FM Dr. Mahat also said that he had allocated budget to the projects that could be completed in time with the estimated funds. He has drastically reduced the budget of the Ministry of Water Resources and Irrigation (MoWERI) and Ministry of Physical Infrastructure and Transport (MoPIT).
Rs. 87.45 billion is earmarked for the MoWERI which is Rs. 21 billion less than this year. Likewise, the budget of MoPIT has come down by Rs. 30 billion to Rs. 131.59 billion.
Through the budget, the government has announced to complete 150 motorable bridges along the highways and strategic roads. Expansion of Suryabinayak-Dhulikhel road, and Kalanki-Basundhara section of Kathmandu Ring Road, underpass and flyover construction at the national highway including Saatdobato, Ekantakuna and Koteshwor in the Kathmandu Valley, Kathmandu-Terai Fast Track, Tokha-Chhahare Tunnel, Kaligandaki Corridor, East-West Highway, Karnali Highway, Postal Highway and many other roads and infrastructure projects have got their way into the budget of the next fiscal 2023/24.
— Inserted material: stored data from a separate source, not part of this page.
Simulation summary

DFT (r2SCAN) run on cubic In1 Li1 (Pm-3m, no. 221) finished: average volume per atom = 19.1 Å³/atom [measured: In1 Li1 (Fd-3m): volume = 19.53 Å³/atom (diffraction)]
GW (G0W0@PBE) run on rhombohedral MoS2, biaxially strained by +1.5% in the (0001) plane finished: computed band gap = 1.09 eV
DFT-PBE run on orthorhombic Ge2 N4 Sn1 (Imma, no. 74) finished: average volume per atom = 11.4 Å³/atom
DFT-PBEsol run on WZ GaAs finished: computed band gap = 0.39 eV [measured: GaAs (F-43m): band gap = 1.42 eV (298 K, direct)]
GLLB-SC run on rhombohedral Al3 O6 Y1 (R3, no. 146), uniaxial ε_[0001] = +2.4%, ε⊥ = 0 finished: computed smallest direct gap = 8.653 eV
Stillinger-Weber (force field) run on trigonal Hg1 S3 Se3 Zn5 (P3m1, no. 156) finished: C44 = 30.58 GPa, Poisson's ratio (Voigt–Reuss–Hill average) = 0.321, polycrystalline longitudinal elastic wave velocity vl = 4.678 km s⁻¹, shear sound speed (polycrystalline) = 2.404 km s⁻¹, Debye temperature from elastic constants = 285.0 K
PET-MAD-S 1.6 (machine-learned potential) run on TiTaNbN3 (C2/c) finished: average volume per atom = 10.3 Å³/atom
DFT-PBE run on monoclinic Ge3 N8 Si2 Zr1 (Pm, no. 6) finished: density = 4.444 g/cc, mean distance to the closest neighbouring atom = 1.805 Å, cell parameter a = 8.061 Å, lattice parameter b = 3.098 Å, c = 8.070 Å, conventional-cell β = 117.8 deg
SevenNet-l3i5 (machine-learned potential) run on CoFePd3Ni3 (P-4m2) (remark: without LO-TO splitting) finished: highest optical phonon frequency at Γ = 241 1/cm
Stillinger-Weber (force field) run on monoclinic Cd2 S7 Se1 Zn6 (Cm, no. 8) finished: incompressibility = 77 GPa
DFT-PBEsol run on cubic CsPbF3 (Pm-3m) finished: E_f = -2.48 eV/atom
DFT-PBE run on cubic Pd (Fm-3m, no. 225) (remark: doubtful) finished: D(E) averaged from about 0.4 eV below to about 0.4 eV above EF = 1.683 states/eV per atom
PW91 run on hexagonal InFeO3 finished: magnetic moment = 0.93 μB per atom
DFT (LDA) run on tetragonal Br1 F1 Na1 (I4/mmm, no. 139), external pressure of 4.5 GPa finished: electron effective mass = 0.57 m_0
DFT-PBE run on tetragonal Ba1 O6 Pb1 Zr2 (P4/mmm, no. 123), biaxially strained by +0.5% in the (001) plane finished: cell parameter a = 4.231 Å, c = 8.390 Å, density = 6.888 g/cc, mean distance to the closest neighbouring atom = 2.277 Å, distance from lead to the closest atom in its first coordination shell = 2.971 Å, d_max from Pb to its first coordination shell = 2.992 Å
DFT-PBEsol run on trigonal In1 Li1 Te2 (P3m1, no. 156), biaxially strained by +0.75% in the (0001) plane finished: computed band gap = 0.00 eV [measured: unstrained In1 Li1 Te2 (chalcopyrite, I-42d): band gap = 1.46 eV]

Signature bridge construction will be started on Narayani River and Tinau River. Simikot, the only district headquarters to be connected with the national road network, would be connected next year.
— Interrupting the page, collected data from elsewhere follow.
Simulation summary

compound & symmetry & system & experiment & functional & remark & calculated band-gap energy [eV] \\
\hline
TiRuAl2 & F-43m & - & - & GW (G0W0 from HSE06) & - & 0.66 \\
C$_{3}$H$_{5}$AuClN & P2$_{1}$/m & under 2 GPa pressure & - & HLE17 & - & 3.85 \\
CuGaSe$_{4}$Sn & I-4 & -2% biaxial strain parallel to (001) & unstrained CuGaSe4Sn (tetragonal): band gap 1.42 eV & hybrid DFT (HSE06) & - & 1.50 \\
ζ′-Au$_{5}$Sn & - & +4.5% [0001]/[1-100] shear strain & unstrained Au5Sn (R32): band gap 0 eV (a metal, no gap) & hybrid DFT (HSE06) & - & 0.00 \\
CoRu2Al2 & Imm2 & - & - & PBEsol+DMFT & - & 0.00 \\
Na3Ba3P2Bi & P-62m & at 3 GPa & - & DFT (PBEsol) & - & 0.69 \\
CsI$_{6}$V & F-43m & - & - & WC & - & 0.00 \\
CoNi$_{4}$Pt$_{3}$ & P4/mmm & - & - & MS-PBEl & - & 0.00 \\
CaPdGa2Ge & I4mm & - & - & HISS & - & 0.00 \\
Hf$_{4}$Se$_{5}$Te$_{5}$Ti & P3m1 & ε_[1-100] = +0.75%, uniaxial & - & hybrid DFT (HSE06) & - & 0.00 \\
Sr3ZnO4 & Amm2 & on the lattice of Ba3ZnO4 & - & DD-r2SCANH & - & 3.93 \\
MnAu5 & Cmmm & - & - & hybrid DFT (HSE06) & - & 0.00 \\
Al$_{4}$BaO$_{8}$Pb & Pm & - & - & DFT-LDA & - & 3.94 \\
CKNO & R3m & - & - & hybrid DFT (HSE06) & - & 5.76 \\
Mg6MnO8 & Fm-3m & - & - & PBE0-1/3 & - & 5.81 \\
GeSi$_{5}$V$_{3}$ & I4mm & - & - & DFT (r2SCAN) & - & 0.00 \\
LN-type O$_{3}$TiZn & - & ε_[0001] = +1.2%, uniaxial & unstrained O3TiZn (R-3): band gap 3.1 eV & hybrid DFT (HSE06) & - & 4.61 \\
Ti2InN & R3m & - & Ti2InN (Cr2AlC type, P63/mmc): band gap 0 eV (a metal, no gap) & DFT-LDA & - & 0.00 \\
Co$_{4}$GeMn$_{2}$Si & P4/mmm & - & - & PBEsol+DMFT & - & 0.00 \\
Cd$_{6}$MgS$_{8}$Zn & P-42m & under 2 GPa pressure & - & DFT (r2SCAN) & - & 2.01 \\
Au$_{2}$ClF$_{3}$ & C2 & +5.4% [001]/[010] shear strain & - & DFT-LDA & doubtful: the gap is so narrow that the bands may be crossed or inverted & 0.13 \\
C$_{2}$H$_{6}$Cl$_{5}$SeTa & Cmc2$_{1}$ & - & - & DFT-LDA & - & 2.06 \\
hexagonal F$_{6}$MnRb$_{2}$ & - & ferromagnetic & - & DFT (r2SCAN) & - & 3.63 \\
As$_{4}$SSc$_{4}$Zn & R3m & - & - & hybrid DFT (HSE06) & - & 2.04 \\
Cu$_{3}$In & Fm-3m & - & - & r2SCAN+SOC & - & 0.00 \\
Ga$_{2}$MgTe$_{4}$ & I422 & - & - & hybrid DFT (HSE06) & - & 0.17 \\
CaLiBi & P4/nmm & - & - & WC & - & 0.72 \\
C$_{4}$H$_{12}$I$_{4}$N$_{2}$ & P-1 & under 9 GPa pressure & - & evGW@r2SCAN & - & 3.40 \\
2H delafossite CuO$_{2}$Y & - & (10-10)-plane biaxial strain: +2.4%, cell clamped out of plane & unstrained CuO2Y (phase not stated): optical gap 3.5 eV & GW (G0W0 from HSE06) & - & 4.27 \\
In$_{2}$PdRh & Pm-3m & - & - & DFT (PBEsol) & - & 0.00 \\
AgAlMg$_{2}$Te$_{4}$ & I-42m & - & - & GW (G0W0 from HSE06) & - & 3.17 \\
MoSi$_{4}$Ta$_{2}$Ti & Pmm2 & ε_[010] = +0.5%, uniaxial & - & DFT (PBEsol) & - & 0.00 \\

Likewise, Minister Dr. Mahat said that a standard would be made to export stones and pebbles without harming the environment.
Industrial development
The government aims to establish a chemical fertiliser plant in the country in a public-private partnership model via Investment Board of Nepal while for the next fiscal year Rs. 30 billion is allocated to subsidise the fertiliser purchase.
Similarly, detailed survey and detailed project report of Dhaubadi Iron Mines would be prepared and excavation would begin in the next fiscal. Exploration and mining of petroleum products in Dailekh, iron in Nawalparasi and Parbat, granite, slabstone and ceramics in Makwanpur, limestone in Arghakhanchi and dolomite in Dhading would be carried forward to promote the mining industry in Nepal.
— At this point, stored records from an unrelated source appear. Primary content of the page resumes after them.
Computed values

[r²SCAN+rVV10] Br6Cs2GaIn (Fm-3m): enthalpy of formation = -1.4 eV per atom
[DFT-r2SCAN] AlF6LiTl (P-31c): V/N = 12 Å3/atom
[DFT-r2SCAN] Cu3MnS4 (P-43m): magnetic moment per atom = 0.0 μB per atom
[HSEsol] Ba2O6SrW (C2): V/N = 20 Å3/atom
[DFT-PBE] CaMg2 (P63/mmc): V/N = 28 Å3/atom; vs measured: volume = 28.74 Å³/atom (293 K, diffraction)
[an optimally tuned hybrid with PBEsol's permittivity] Nd2O3 (neodymium sesquioxide) (P-3m1), permittivity: PBEsol (remark: 4f levels left out): calculated band gap = 5.8 eV; vs measured: band gap = 4.6 eV
[DFT-r2SCAN] BiNiZr (F-43m): magnetic moment per atom = 0.0 μB per atom
[DFT-r2SCAN] LuP3O9 (lutetium metaphosphate) (R32): r2SCAN electronic dielectric constant = 2.03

Technology assistance, awareness and training programmes would be conducted for the internalisation of the fourth generation industrialisation concept. Implementation of the fourth generation industrial concept in industries would be encouraged and facilitated.
The Finance Minister has made a significant effort in industrial reform with the announcement to opening of any business with just Rs. 100 paid up capital and free registration.
Social security claims significant size For social security programmes including senior citizen allowance, Rs. 157.7 billion has been allocated which is higher than Rs. 23 billion compared to the allocation of current fiscal year.
The senior citizen allowance of Rs. 4,000 has been continued while the eligibility age is 68 years.
However, the government has continued with the controversial constituency development programme and Rs. 50 million is allocated for each election constituency. "To address the local needs of development and construction expected by the people of the constituency through the people's representatives, I have proposed a parliamentary area infrastructure development programme by allocating Rs. 50 million," said Dr. Mahat.
Likewise, Citizen Pension Scheme will be implemented through Citizen Investment Trust to include all self-employed Nepalis in the pension plan.